Every year, when November rolls around, newspaper columnists feel it’s their duty to decry how much the Christmas season has been extended and how commercialized it’s become.
You know the pieces I’m talking about.
“No sooner do the Halloween displays come down than the Christmas displays go up.”
Fine. No argument from me. They’ve got a valid point.
But when November rolls around, I still find myself thinking about Christmas, commercialized or not.
A wave of nostalgia hits me soon after the first really hard frost, and I start thinking about the Wish Book, the Sears Christmas catalog which would be eagerly studied for hours and annotated with a complex series of hieroglyphics indicated who wanted what and how much they really wanted it. At our house, the Wish Book was a work in progress for weeks.
I start thinking about the Art Craft in Portland, always a haunt every Saturday when a kid got his allowance but even more of an attraction when the back room was filled with toys for Christmas.
Sure, it was stuff no one actually needed, but it was certainly stuff kids wanted.
(Who on earth can explain the appeal of a Jerry Mahoney ventriloquist dummy to a kid who had trouble talking clearly let alone throwing his voice?)
I start thinking about the old G.C. Murphy Store in Portland and the Danner’s 5 & 10 in Dunkirk, places that were part of the routine landscape most of the year but which took on special significance in kid-dom as Christmas approached. They even seemed to smell better in November and December.
I start thinking — even dreaming, to this day — about the toy department at Wolf and Dessauer’s department store in Fort Wayne. Seen in harsh, clear light 50 years later, it was probably a pretty humdrum place.
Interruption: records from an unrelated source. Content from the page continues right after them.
Relaxed structures: Sc2InAl5N8

One point defect at a time was put into Sc2InAl5N8: N vacancy (site 4 of 8); N vacancy (site 5 of 8); Al vacancy (site 2 of 5). The perfect cell has 32 atoms. Its lattice was held, and the atoms relaxed.

Sc2InAl5N8 (Pm), relaxed in r2SCAN:
{"group": "Pm", "cell": {"a": 5.087, "b": 3.251, "c": 11.476, "beta": 90.2}, "sites": [["Al", "1a", 0.0061, 0, 0.8259], ["Al", "1a", 0.4961, 0, 0.1564], ["Al", "1a", 0.5054, 0, 0.678], ["Al", "1b", 0.0033, 0.5, 0.6], ["Al", "1b", 0.5031, 0.5, 0.9092], ["In", "1a", 0.0086, 0, 0.3338], ["N", "1a", 0.1269, 0, 0.6703], ["N", "1a", 0.1279, 0, 0.1595], ["N", "1a", 0.5838, 0, 0.3177], ["N", "1a", 0.6276, 0, 0.8368], ["N", "1b", 0.1053, 0.5, 0.4431], ["N", "1b", 0.1293, 0.5, 0.8952], ["N", "1b", 0.5881, 0.5, 0.0736], ["N", "1b", 0.6279, 0.5, 0.6059], ["Sc", "1b", 0.0077, 0.5, 0.0691], ["Sc", "1b", 0.513, 0.5, 0.4255]]}

Sc2InAl5N8 (Pm), relaxed in PBEsol:
{"group": "Pm", "cell": {"a": 5.074, "b": 3.254, "c": 11.464, "beta": 90.2}, "sites": [["Al", "1a", 0.003, 0, 0.5998], ["Al", "1a", 0.5035, 0, 0.9092], ["Al", "1b", 0.0056, 0.5, 0.8264], ["Al", "1b", 0.498, 0.5, 0.1565], ["Al", "1b", 0.5049, 0.5, 0.6774], ["In", "1b", 0.0092, 0.5, 0.3341], ["N", "1a", 0.107, 0, 0.4426], ["N", "1a", 0.1279, 0, 0.896], ["N", "1a", 0.5899, 0, 0.0737], ["N", "1a", 0.6262, 0, 0.6049], ["N", "1b", 0.1255, 0.5, 0.6702], ["N", "1b", 0.1271, 0.5, 0.1595], ["N", "1b", 0.5839, 0.5, 0.3183], ["N", "1b", 0.6262, 0.5, 0.8367], ["Sc", "1a", 0.0084, 0, 0.0697], ["Sc", "1a", 0.5137, 0, 0.4251]]}

A neutral N vacancy (site 4 of 8) in Sc2InAl5N8 (Pm), 32-atom cell, spin-polarized, relaxed in r2SCAN:
31
Lattice="5.087 3.2513 -0.0091 -5.087 3.2513 0.0091 -0.02 -3.2513 11.4759" pbc="T T T"
Sc 0.038 0 0.799
N -2.102 3.251 0.835
Sc 0.033 3.251 0.808
N 2.987 3.251 0.821
Al -2.567 1.62 1.802
N 0.645 1.625 1.835
Al 2.52 1.631 1.792
N 0.645 4.878 1.835
N -2.124 1.602 3.636
N 2.963 1.649 3.627
In 0.035 1.582 3.843
In 0.035 4.92 3.843
Sc -2.37 3.251 4.9
Sc 2.532 3.251 4.932
N 0.628 0 5.111
N 0.391 3.251 5.102
Al 0.026 0 6.868
Al -0.026 3.251 6.909
N -1.873 0 6.951
N 0.636 -1.629 7.699
Al -2.516 1.587 7.75
N 0.636 1.629 7.699
Al 2.571 1.665 7.741
Al 0.013 -1.624 9.486
Al 0.013 1.624 9.486
N -1.916 1.632 9.581
N 3.171 1.619 9.572
N -4.45 0 10.278
N 0.629 0 10.274
Al -2.55 0 10.433
Al 2.532 0 10.421

A neutral N vacancy (site 4 of 8) in Sc2InAl5N8 (Pm), 32-atom cell, spin-polarized, relaxed in PBEsol:
31
Lattice="5.0741 3.2544 -0.009 -5.0741 3.2544 0.009 -0.0198 -3.2544 11.4645" pbc="T T T"
Sc 0.043 0 0.803
N -2.089 3.254 0.836
Sc 0.035 3.254 0.814
N 2.991 3.254 0.822
Al -2.551 1.621 1.8
N 0.638 1.626 1.835
Al 2.523 1.633 1.791
N 0.638 4.882 1.835
N -2.121 1.601 3.641
N 2.953 1.654 3.632
In 0.036 1.578 3.843
In 0.036 4.931 3.843
Sc -2.347 3.254 4.882
Sc 2.508 3.254 4.923
N 0.651 0 5.101
N 0.378 3.254 5.093
N -1.877 0 6.925
Al 0.024 0 6.855
Al -0.04 3.254 6.91
N 0.63 -1.629 7.688
Al -2.507 1.596 7.734
N 0.63 1.629 7.688
Al 2.567 1.659 7.725
Al 0.013 -1.625 9.481
Al 0.013 1.625 9.481
N -1.915 1.633 9.57
N 3.159 1.621 9.561
N -4.444 0 10.276
N 0.622 0 10.275
Al -2.54 0 10.421
Al 2.53 0 10.411

A neutral N vacancy (site 5 of 8) in Sc2InAl5N8 (Pm), 32-atom cell, relaxed in r2SCAN:
31
Lattice="5.087 3.2513 -0.0091 -5.087 3.2513 0.0091 -0.02 -3.2513 11.4759" pbc="T T T"
Sc 0.069 0 0.833
N -2.09 3.251 0.835
Sc 0.052 3.251 0.845
N 3.009 3.251 0.808
Al -2.542 1.613 1.789
Al 2.545 1.639 1.78
N 0.673 1.631 1.863
N 0.673 4.871 1.863
N -2.062 1.572 3.621
N 3.025 1.68 3.611
In 0.15 1.391 3.939
In 0.15 5.112 3.939
Sc -2.129 3.251 4.794
Sc 2.433 3.251 4.82
N 0.281 3.251 5.038
N -1.934 0 6.897
Al -0.055 3.251 6.889
Al -0.061 0 6.973
N -1.958 3.251 6.967
N 0.599 -1.624 7.678
N 0.599 1.624 7.678
Al -2.558 1.637 7.764
Al 2.529 1.615 7.755
Al -0.009 -1.627 9.503
Al -0.009 1.627 9.503
N -1.934 1.619 9.578
N 3.153 1.632 9.569
N -4.461 0 10.274
N 0.623 0 10.271
Al -2.553 0 10.44
Al 2.532 0 10.423

A neutral N vacancy (site 5 of 8) in Sc2InAl5N8 (Pm), 32-atom cell, relaxed in PBEsol:
31
Lattice="5.0741 3.2544 -0.009 -5.0741 3.2544 0.009 -0.0198 -3.2544 11.4645" pbc="T T T"
Sc 0.065 0 0.834
N -2.077 3.254 0.839
Sc 0.055 3.254 0.844
N 3.004 3.254 0.813
Al -2.532 1.616 1.791
Al 2.542 1.638 1.782
N 0.659 1.632 1.86
N 0.659 4.877 1.86
N -2.074 1.576 3.634
N 3 1.678 3.625
In 0.149 1.385 3.933
In 0.149 5.124 3.933
Sc -2.096 3.254 4.795
Sc 2.424 3.254 4.818
N 0.278 3.254 5.022
N -1.93 0 6.874
Al -0.045 0 6.937
Al -0.049 3.254 6.886
N -1.956 3.254 6.951
N 0.598 -1.626 7.667
N 0.598 1.626 7.667
Al 2.528 1.62 7.741
Al -2.547 1.635 7.75
Al -0.007 -1.626 9.495
Al -0.007 1.626 9.495
N -1.933 1.62 9.568
N 3.141 1.635 9.559
N -4.456 0 10.273
N 0.618 0 10.27
Al -2.544 0 10.432
Al 2.529 0 10.412

A neutral Al vacancy (site 2 of 5) in Sc2InAl5N8 (Pm), 32-atom cell, spin-polarized, relaxed in r2SCAN:
31
Lattice="5.087 3.2513 -0.0091 -5.087 3.2513 0.0091 -0.02 -3.2513 11.4759" pbc="T T T"
Sc 0.054 0.009 0.792
Sc 0.054 3.243 0.792
N -2.075 3.243 0.872
N 3.012 3.26 0.862
Al -2.553 1.626 1.816
Al 2.526 1.626 1.794
N 0.668 4.877 1.823
N 0.654 1.626 1.857
N -2.131 1.626 3.672
N 2.968 1.626 3.65
In 0.026 1.626 3.837
In 0.038 4.877 3.808
Sc 2.592 3.248 4.885
Sc -2.494 3.255 4.894
N 0.517 -0.006 5.077
N 0.517 3.257 5.077
Al -0.021 -0.026 6.868
Al -0.021 3.277 6.868
N -1.904 0.008 6.969
N -1.904 3.243 6.969
N 0.716 1.626 7.455
N 0.608 -1.626 7.653
Al -2.551 1.626 7.777
Al 2.581 1.626 7.792
Al -0.011 -1.626 9.428
N -2.13 1.626 9.63
N 3.159 1.626 9.595
N 0.71 -0.192 10.337
N -4.377 0.192 10.346
Al -2.527 -0.029 10.471
Al 2.56 0.029 10.462

A neutral Al vacancy (site 2 of 5) in Sc2InAl5N8 (Pm), 32-atom cell, spin-polarized, relaxed in PBEsol:
31
Lattice="5.0741 3.2544 -0.009 -5.0741 3.2544 0.009 -0.0198 -3.2544 11.4645" pbc="T T T"
Sc 0.057 0.006 0.793
Sc 0.057 3.248 0.793
N -2.062 3.247 0.874
N 3.012 3.262 0.865
Al -2.535 1.627 1.82
Al 2.527 1.627 1.794
N 0.663 4.882 1.822
N 0.645 1.627 1.851
N -2.126 1.627 3.68
N 2.955 1.627 3.655
In 0.029 1.627 3.836
In 0.035 4.882 3.804
Sc -2.488 3.258 4.89
Sc 2.586 3.251 4.881
N 0.521 -0.008 5.064
N 0.521 3.263 5.064
Al -0.02 -0.018 6.864
Al -0.02 3.272 6.864
N -1.908 0.008 6.952
N -1.908 3.246 6.952
N 0.708 1.627 7.442
N 0.602 -1.627 7.64
Al -2.543 1.627 7.769
Al 2.564 1.627 7.779
Al -0.005 -1.627 9.42
N -2.136 1.627 9.62
N 3.153 1.627 9.585
N 0.701 -0.181 10.334
N -4.373 0.181 10.343
Al 2.562 0.027 10.449
Al -2.512 -0.027 10.458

But when you are six or seven years old, it was Valhalla.
Sure, the newspaper columnists are right, the season has been over-commercialized and stretched to the limit.
Catalogs have been filling up our mailbox for weeks, and TV commercials have been pitching Christmas gifts since early October.
But there’s just enough kid in me that I fall for the season’s allure every time.
By mid-December, of course, I’ll be weary of it. By then even the nostalgia will have worn thin.
But for now, for a few weeks, it’s all about anticipation, it’s all about remembering that same sense of anticipation in the past, and it’s all about believing this Christmas will be the best ever.
That’s part of the magic, and I’m still a sucker for it.